PROMPT 1:
From the pivot_wider tutorial's syntax section, list every argument of pivot_wider() that it describes.
PROMPT 2:
According to the pivot_wider tutorial, what does the optional values_fill argument replace?
PROMPT 3:
Using the pivot_wider tutorial, explain why spreading key-value pairs across multiple columns is useful.

##### PASSAGE FOR REVIEW

0
0
R-programmingHow-ToBeginner · 3 min read

How to Use pivot_wider in tidyr for Data Reshaping

Use pivot_wider() from the tidyr package to convert data from long to wide format by specifying names_from for new column names and values_from for the values to fill those columns. This function spreads key-value pairs across multiple columns, making data easier to analyze in wide form.
📐

Syntax

The basic syntax of pivot_wider() includes:

  • data: Your input data frame or tibble.
  • names_from: The column whose values will become new column names.
  • values_from: The column whose values will fill the new columns.
  • values_fill (optional): A value to replace missing entries after widening.
r
pivot_wider(data, names_from = column_to_use_for_names, values_from = column_to_use_for_values, values_fill = list(column_to_use_for_values = fill_value))
💻

Example

This example shows how to convert a long data frame of fruit sales into a wide format where each fruit becomes a column with its sales values.

r
library(tidyr)
library(dplyr)

# Sample long data frame
sales <- tibble(
  store = c("A", "A", "B", "B"),
  fruit = c("apple", "banana", "apple", "banana"),
  sales = c(10, 5, 8, 7)

##########
##### RECORDED INFORMATION

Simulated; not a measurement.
{"material": "amorphous Al₀.₆La₀.₄O₁.₅ on 4H-SiC", "family": "amorphous insulators on GaN and silicon carbide", "design": {"channel": "4H-SiC", "host": "Al", "guest": "La", "share": 0.4, "nitrogen": 0}, "what": "one periodic stack of amorphous Al₀.₆La₀.₄O₁.₅ and 4H-SiC(0001), with two interfaces", "formula": "Al24La16C120H24O72Si120", "method": "Quenched from the melt with the learned potential PET-MAD, and partly relaxed in r²SCAN with the channel's inner planes held. The barriers use this stack's line-up, HSE06 edges for the channel, and dielectric-dependent PBE0 edges for the vibrating glass. The channel is two mirrored halves, whose backs are capped with hydrogen and face each other across a gap.", "check_against_measurements": {"summary": "Barriers for holes were compared with 18 photoemission values from three groups, mostly of simple oxides on GaN. A change of insulator within one group's values was 0.63 eV off, against 1.03 eV for predicting no change, but among the metal oxides alone it was hardly better than predicting no change. Barriers for electrons failed the same check (1.6 eV off, no better than no change), and oxynitrides, the interface's own dipole and the other properties are unchecked.", "properties": {"barrier for holes": {"bar": "missed, with an error in a change of 0.63 eV, where 0.5 was allowed and predicting no change gives 1.03", "least_change_taken_as_resolved": "0.65 eV"}}, "failed": {"barrier for electrons": "an error in a change of 1.63 eV, against a bar of 0.50 and 1.60 for predicting no change"}}, "known_limit": "Against 12 measured cases on GaN and SiC, ten of this method's conduction edges were within about 0.8 eV, as often high as low. MgO's was about 3 eV too low, and that of an oxide of Al and Ti 1.5 eV too high. So a change in the barrier for electrons between insulators was no better than predicting none.", "caveats": ["By our own rule, a cell is partly crystallised if its cations' strongest Bragg peak is over half a perfect crystal's. Glassy ones have 0.15 to 0.4 of it, and some lie between.", "The hybrid's gaps of these glasses can miss those of real films by about 2 eV either way. Silica's is 9.9 eV against a measured 8.9 (Afanas'ev and Stesmans, 2000), and MgO's barriers on GaN are 2.3 eV for holes and 0.1 for electrons, against a measured 1.2 and 2.8 (Supardan and colleagues, 2019)."], "against_photoemission": "This very pair wasn't compared. In the check's Al₂O₃ on 4H-SiC, the insulator's conduction edge over the channel's valence edge is 0.82 eV below one group's measured value, and the barrier for holes is 0.71 eV above one group's measured value. This design may miss by another amount.", "quench_ps": 13.8, "partly_crystallised": false, "strongest_bragg_peak_of_the_cations": 0.205, "barriers_ev": {"electrons": 0.155, "holes": 3.034}, "r2scan_gap_at_one_k_point_ev": 2.588, "largest_force_left_ev_angstrom": 0.04, "structure_from_learned_potential": {"lattice_angstrom": [[9.228, 5.328, 0.0], [-9.228, 5.328, 0.0], [0.0, 0.0, 45.536]], "sites_fractional": [["Si", 0.9986, 0.5012, 0.6017], ["Si", 0.168, 0.8353, 0.6004], ["Si", 0.0071, 0.004, 0.6016], ["Si", 0.1638, 0.3318, 0.6018], ["Si", 0.3301, 0.6703, 0.601], ["Si", 0.3361, 0.1723, 0.6006], ["Si", 0.5036, 0.4998, 0.6035], ["Si", 0.6645, 0.8308, 0.6023], ["Si", 0.4974, 0.9992, 0.6007], ["Si", 0.6686, 0.3347, 0.6016], ["Si", 0.8399, 0.6752, 0.6056], ["Si", 0.8317, 0.1707, 0.6001], ["C", 0.1644, 0.6674, 0.587], ["C", 0.333, 0.003, 0.5876], ["C", 0.1681, 0.1687, 0.5871], ["C", 0.3345, 0.5015, 0.5896], ["C", 0.4999, 0.8334, 0.5876], ["C", 0.5033, 0.336, 0.5879], ["C", 0.6697, 0.6669, 0.5894], ["C", 0.8356, 0.0014, 0.5896], ["C", 0.6645, 0.1671, 0.5871], ["C", 0.8339, 0.5048, 0.5892], ["C", 0.0014, 0.8365, 0.5883], ["C", 0.0, 0.3359, 0.5876], ["Si", 0.166, 0.6665, 0.5461], ["Si", 0.3331, 0.0006, 0.5462], ["Si", 0.1666, 0.1667, 0.5461], ["Si", 0.3339, 0.5003, 0.5472], ["Si", 0.5, 0.833, 0.5464], ["Si", 0.5009, 0.3342, 0.5465], ["Si", 0.6674, 0.6662, 0.5474], ["Si", 0.8338, 0.9999, 0.547], ["Si", 0.6661, 0.1669, 0.5461], ["Si", 0.8333, 0.5015, 0.5472], ["Si", 0.9995, 0.8334, 0.5467], ["Si", 0.0002, 0.3341, 0.5463], ["C", 0.1667, 0.5, 0.5328], ["C", 0.3333, 0.8333, 0.5328], ["C", 0.1667, 1.0, 0.5328], ["C", 0.3333, 0.3333, 0.5328], ["C", 0.5, 0.6667, 0.5328], ["C", 0.5, 0.1667, 0.5328], ["C", 0.6667, 0.5, 0.5328], ["C", 0.8333, 0.8333, 0.5328], ["C", 0.6667, 1.0, 0.5328], ["C", 0.8333, 0.3333, 0.5328], ["C", 0.0, 0.6667, 0.5328], ["C", 0.0, 0.1667, 0.5328], ["Si", 0.1667, 0.5, 0.4912], ["Si", 0.3333, 0.8333, 0.4912], ["Si", 0.1667, 1.0, 0.4912], ["Si", 0.3333, 0.3333, 0.4912], ["Si", 0.5, 0.6667, 0.4912], ["Si", 0.5, 0.1667, 0.4912], ["Si", 0.6667, 0.5, 0.4912], ["Si", 0.8333, 0.8333, 0.4912], ["Si", 0.6667, 1.0, 0.4912], ["Si", 0.8333, 0.3333, 0.4912], ["Si", 0.0, 0.6667, 0.4912], ["Si", 0.0, 0.1667, 0.4912], ["C", 0.1667, 0.6667, 0.4774], ["C", 0.3333, 0.0, 0.4774], ["C", 0.1667, 0.1667, 0.4774], ["C", 0.3333, 0.5, 0.4774], ["C", 0.5, 0.8333, 0.4774], ["C", 0.5, 0.3333, 0.4774], ["C", 0.6667, 0.6667, 0.4774], ["C", 0.8333, 0.0, 0.4774], ["C", 0.6667, 0.1667, 0.4774], ["C", 0.8333, 0.5, 0.4774], ["C", 0.0, 0.8333, 0.4774], ["C", 0.0, 0.3333, 0.4774], ["Si", 0.1667, 0.6667, 0.4359], ["Si", 0.3333, 0.0, 0.4359], ["Si", 0.1667, 0.1667, 0.4359], ["Si", 0.3333, 0.5, 0.4359], ["Si", 0.5, 0.8333, 0.4359], ["Si", 0.5, 0.3333, 0.4359], ["Si", 0.6667, 0.6667, 0.4359], ["Si", 0.8333, 0.0, 0.4359], ["Si", 0.6667, 0.1667, 0.4359], ["Si", 0.8333, 0.5, 0.4359], ["Si", 0.0, 0.8333, 0.4359], ["Si", 0.0, 0.3333, 0.4359], ["C", 1.0, 0.5, 0.4222], ["C", 0.1667, 0.8333, 0.4222], ["C", 0.0, 0.0, 0.4222], ["C", 0.1667, 0.3333, 0.4222], ["C", 0.3333, 0.6667, 0.4222], ["C", 0.3333, 0.1667, 0.4222], ["C", 0.5, 0.5, 0.4222], ["C", 0.6667, 0.8333, 0.4222], ["C", 0.5, 1.0, 0.4222], ["C", 0.6667, 0.3333, 0.4222], ["C", 0.8333, 0.6667, 0.4222], ["C", 0.8333, 0.1667, 0.4222], ["Si", 1.0, 0.5, 0.3806], ["Si", 0.1667, 0.8333, 0.3806], ["Si", 0.0, 0.0, 0.3806], ["Si", 0.1667, 0.3333, 0.3806], ["Si", 0.3333, 0.6667, 0.3806], ["Si", 0.3333, 0.1667, 0.3806], ["Si", 0.5, 0.5, 0.3806], ["Si", 0.6667, 0.8333, 0.3806], ["Si", 0.5, 1.0, 0.3806], ["Si", 0.6667, 0.3333, 0.3806], ["Si", 0.8333, 0.6667, 0.3806], ["Si", 0.8333, 0.1667, 0.3806], ["C", 0.1667, 0.6667, 0.3668], ["C", 0.3333, 0.0, 0.3668], ["C", 0.1667, 0.1667, 0.3668], ["C", 0.3333, 0.5, 0.3668], ["C", 0.5, 0.8333, 0.3668], ["C", 0.5, 0.3333, 0.3668], ["C", 0.6667, 0.6667, 0.3668], ["C", 0.8333, 0.0, 0.3668], ["C", 0.6667, 0.1667, 0.3668], ["C", 0.8333, 0.5, 0.3668], ["C", 0.0, 0.8333, 0.3668], ["C", 0.0, 0.3333, 0.3668], ["H", 0.1667, 0.6667, 0.3433], ["H", 0.3333, 0.0, 0.3433], ["H", 0.1667, 0.1667, 0.3433], ["H", 0.3333, 0.5, 0.3433], ["H", 0.5, 0.8333, 0.3433], ["H", 0.5, 0.3333, 0.3433], ["H", 0.6667, 0.6667, 0.3433], ["H", 0.8333, 0.0, 0.3433], ["H", 0.6667, 0.1667, 0.3433], ["H", 0.8333, 0.5, 0.3433], ["H", 0.0, 0.8333, 0.3433], ["H", 0.0, 0.3333, 0.3433], ["Si", 0.0032, 0.5033, 0.9976], ["Si", 0.1718, 0.838, 0.0009], ["Si", 0.003, 0.0028, 0.999], ["Si", 0.1738, 0.3412, 0.0007], ["Si", 0.3385, 0.6686, 0.9987], ["Si", 0.3354, 0.1703, 1.0], ["Si", 0.5038, 0.5021, 0.9994], ["Si", 0.6677, 0.8333, 0.9988], ["Si", 0.5026, 0.0047, 0.0002], ["Si", 0.6693, 0.3372, 0.0022], ["Si", 0.837, 0.6721, 0.0011], ["Si", 0.8355, 0.1677, 0.9982], ["C", 0.1709, 0.6684, 0.0124], ["C", 0.337, 0.0037, 0.0142], ["C", 0.1681, 0.169, 0.0133], ["C", 0.3403, 0.5063, 0.0143], ["C", 0.5029, 0.8371, 0.0127], ["C", 0.5015, 0.3364, 0.0143], ["C", 0.6691, 0.6695, 0.0137], ["C", 0.8345, 0.0004, 0.0124], ["C", 0.6701, 0.1689, 0.0138], ["C", 0.8376, 0.5042, 0.0135], ["C", 0.0042, 0.8376, 0.0143], ["C", 0.001, 0.3358, 0.0127], ["Si", 0.1674, 0.6663, 0.0547], ["Si", 0.334, 0.0007, 0.0555], ["Si", 0.1667, 0.1667, 0.055], ["Si", 0.3347, 0.5014, 0.0553], ["Si", 0.5004, 0.8338, 0.0549], ["Si", 0.4998, 0.334, 0.0555], ["Si", 0.6668, 0.6673, 0.0552], ["Si", 0.8335, 1.0, 0.0546], ["Si", 0.6674, 0.1667, 0.0553], ["Si", 0.8345, 0.5008, 0.0552], ["Si", 0.0007, 0.8344, 0.0555], ["Si", 0.9997, 0.3338, 0.0546], ["C", 0.1667, 0.5, 0.069], ["C", 0.3333, 0.8333, 0.069], ["C", 0.1667, 1.0, 0.069], ["C", 0.3333, 0.3333, 0.069], ["C", 0.5, 0.6667, 0.069], ["C", 0.5, 0.1667, 0.069], ["C", 0.6667, 0.5, 0.069], ["C", 0.8333, 0.8333, 0.069], ["C", 0.6667, 1.0, 0.069], ["C", 0.8333, 0.3333, 0.069], ["C", 0.0, 0.6667, 0.069], ["C", 0.0, 0.1667, 0.069], ["Si", 0.1667, 0.5, 0.1106], ["Si", 0.3333, 0.8333, 0.1106], ["Si", 0.1667, 1.0, 0.1106], ["Si", 0.3333, 0.3333, 0.1106], ["Si", 0.5, 0.6667, 0.1106], ["Si", 0.5, 0.1667, 0.1106], ["Si", 0.6667, 0.5, 0.1106], ["Si", 0.8333, 0.8333, 0.1106], ["Si", 0.6667, 1.0, 0.1106], ["Si", 0.8333, 0.3333, 0.1106], ["Si", 0.0, 0.6667, 0.1106], ["Si", 0.0, 0.1667, 0.1106], ["C", 0.1667, 0.6667, 0.1244], ["C", 0.3333, 0.0, 0.1244], ["C", 0.1667, 0.1667, 0.1244], ["C", 0.3333, 0.5, 0.1244], ["C", 0.5, 0.8333, 0.1244], ["C", 0.5, 0.3333, 0.1244], ["C", 0.6667, 0.6667, 0.1244], ["C", 0.8333, 0.0, 0.1244], ["C", 0.6667, 0.1667, 0.1244], ["C", 0.8333, 0.5, 0.1244], ["C", 0.0, 0.8333, 0.1244], ["C", 0.0, 0.3333, 0.1244], ["Si", 0.1667, 0.6667, 0.1659], ["Si", 0.3333, 0.0, 0.1659], ["Si", 0.1667, 0.1667, 0.1659], ["Si", 0.3333, 0.5, 0.1659], ["Si", 0.5, 0.8333, 0.1659], ["Si", 0.5, 0.3333, 0.1659], ["Si", 0.6667, 0.6667, 0.1659], ["Si", 0.8333, 0.0, 0.1659], ["Si", 0.6667, 0.1667, 0.1659], ["Si", 0.8333, 0.5, 0.1659], ["Si", 0.0, 0.8333, 0.1659], ["Si", 0.0, 0.3333, 0.1659], ["C", 1.0, 0.5, 0.1796], ["C", 0.1667, 0.8333, 0.1796], ["C", 0.0, 0.0, 0.1796], ["C", 0.1667, 0.3333, 0.1796], ["C", 0.3333, 0.6667, 0.1796], ["C", 0.3333, 0.1667, 0.1796], ["C", 0.5, 0.5, 0.1796], ["C", 0.6667, 0.8333, 0.1796], ["C", 0.5, 1.0, 0.1796], ["C", 0.6667, 0.3333, 0.1796], ["C", 0.8333, 0.6667, 0.1796], ["C", 0.8333, 0.1667, 0.1796], ["Si", 1.0, 0.5, 0.2212], ["Si", 0.1667, 0.8333, 0.2212], ["Si", 0.0, 0.0, 0.2212], ["Si", 0.1667, 0.3333, 0.2212], ["Si", 0.3333, 0.6667, 0.2212], ["Si", 0.3333, 0.1667, 0.2212], ["Si", 0.5, 0.5, 0.2212], ["Si", 0.6667, 0.8333, 0.2212], ["Si", 0.5, 1.0, 0.2212], ["Si", 0.6667, 0.3333, 0.2212], ["Si", 0.8333, 0.6667, 0.2212], ["Si", 0.8333, 0.1667, 0.2212], ["C", 0.1667, 0.6667, 0.235], ["C", 0.3333, 0.0, 0.235], ["C", 0.1667, 0.1667, 0.235], ["C", 0.3333, 0.5, 0.235], ["C", 0.5, 0.8333, 0.235], ["C", 0.5, 0.3333, 0.235], ["C", 0.6667, 0.6667, 0.235], ["C", 0.8333, 0.0, 0.235], ["C", 0.6667, 0.1667, 0.235], ["C", 0.8333, 0.5, 0.235], ["C", 0.0, 0.8333, 0.235], ["C", 0.0, 0.3333, 0.235], ["H", 0.1667, 0.6667, 0.2585], ["H", 0.3333, 0.0, 0.2585], ["H", 0.1667, 0.1667, 0.2585], ["H", 0.3333, 0.5, 0.2585], ["H", 0.5, 0.8333, 0.2585], ["H", 0.5, 0.3333, 0.2585], ["H", 0.6667, 0.6667, 0.2585], ["H", 0.8333, 0.0, 0.2585], ["H", 0.6667, 0.1667, 0.2585], ["H", 0.8333, 0.5, 0.2585], ["H", 0.0, 0.8333, 0.2585], ["H", 0.0, 0.3333, 0.2585], ["O", 0.4405, 0.4095, 0.8771], ["Al", 0.1029, 0.9166, 0.7745], ["La", 0.6606, 0.9955, 0.9271], ["O", 0.9882, 0.9836, 0.7625], ["La", 0.8236, 0.5021, 0.9305], ["O", 0.1518, 0.4932, 0.9051], ["O", 0.5138, 0.5148, 0.9634], ["Al", 0.8865, 0.9147, 0.7301], ["O", 0.6571, 0.8239, 0.6379], ["O", 0.9361, 0.889, 0.6938], ["O", 0.7639, 0.2466, 0.7455], ["O", 0.4421, 0.1766, 0.7254], ["Al", 0.6873, 0.0938, 0.8272], ["La", 0.8197, 0.0124, 0.6694], ["La", 0.6293, 0.4198, 0.8472], ["O", 0.3678, 0.9115, 0.7002], ["O", 0.5533, 0.5191, 0.7053], ["Al", 0.0425, 0.2368, 0.8341], ["O", 0.6485, 0.8171, 0.9619], ["O", 0.9993, 0.5039, 0.6379], ["O", 0.4415, 0.3067, 0.8098], ["O", 0.0026, 0.9902, 0.9625], ["Al", 0.9385, 0.5601, 0.7801], ["La", 0.0649, 0.2465, 0.9284], ["O", 0.8319, 0.0415, 0.7241], ["O", 0.3405, 0.7845, 0.7908], ["O", 0.0166, 0.3653, 0.8533], ["Al", 0.1882, 0.182, 0.6575], ["O", 0.3357, 0.1905, 0.6365], ["O", 0.5954, 0.093, 0.7932], ["O", 0.1886, 0.9065, 0.7426], ["Al", 0.513, 0.1146, 0.8831], ["O", 0.5305, 0.5378, 0.7719], ["O", 0.0708, 0.5085, 0.7862], ["O", 0.8228, 0.4499, 0.8803], ["La", 0.8181, 0.6309, 0.6962], ["O", 0.6429, 0.8684, 0.7759], ["O", 0.764, 0.4774, 0.7976], ["O", 0.1528, 0.2804, 0.8006], ["O", 0.2179, 0.2947, 0.6891], ["Al", 0.8807, 0.3757, 0.7196], ["O", 0.4371, 0.9336, 0.8916], ["O", 0.1623, 0.6918, 0.8655], ["O", 0.6716, 0.194, 0.8561], ["O", 0.0008, 0.511, 0.9616], ["O", 0.5771, 0.214, 0.9148], ["Al", 0.5047, 0.1835, 0.9501], ["Al", 0.4791, 0.5912, 0.8712], ["O", 0.3567, 0.674, 0.9619], ["Al", 0.2972, 0.2268, 0.8785], ["O", 0.6599, 0.3319, 0.9661], ["Al", 0.7906, 0.2919, 0.6618], ["Al", 0.8496, 0.3046, 0.8747], ["O", 0.7747, 0.4035, 0.6912], ["O", 0.1625, 0.8242, 0.6366], ["O", 0.509, 0.4922, 0.6396], ["La", 0.2977, 0.8794, 0.8403], ["La", 0.3064, 0.5466, 0.7945], ["O", 0.5052, 0.0224, 0.9632], ["Al", 0.0636, 0.8745, 0.6635], ["Al", 0.289, 0.0156, 0.7132], ["O", 0.5538, 0.9123, 0.834], ["Al", 0.1436, 0.6547, 0.6567], ["O", 0.3256, 0.5662, 0.8489], ["Al", 0.2577, 0.1946, 0.815], ["Al", 0.1652, 0.5303, 0.868], ["O", 0.1943, 0.1608, 0.9085], ["Al", 0.4984, 0.9639, 0.6716], ["La", 0.5068, 0.2997, 0.6771], ["O", 0.1932, 0.3602, 0.9661], ["O", 0.8497, 0.6886, 0.965], ["La", 0.1962, 0.6811, 0.7306], ["O", 0.4803, 0.99, 0.6357], ["O", 0.6212, 0.6376, 0.8433], ["O", 0.8677, 0.706, 0.6415], ["O", 0.0699, 0.7256, 0.6848], ["O", 0.9858,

##########

OUTPUT 1:
data
names_from
values_from
values_fill

OUTPUT 2:
Missing entries after widening.

OUTPUT 3:
pivot_wider() spreads key-value pairs across multiple columns to convert data from long to wide format. This makes the data easier to analyze in wide form.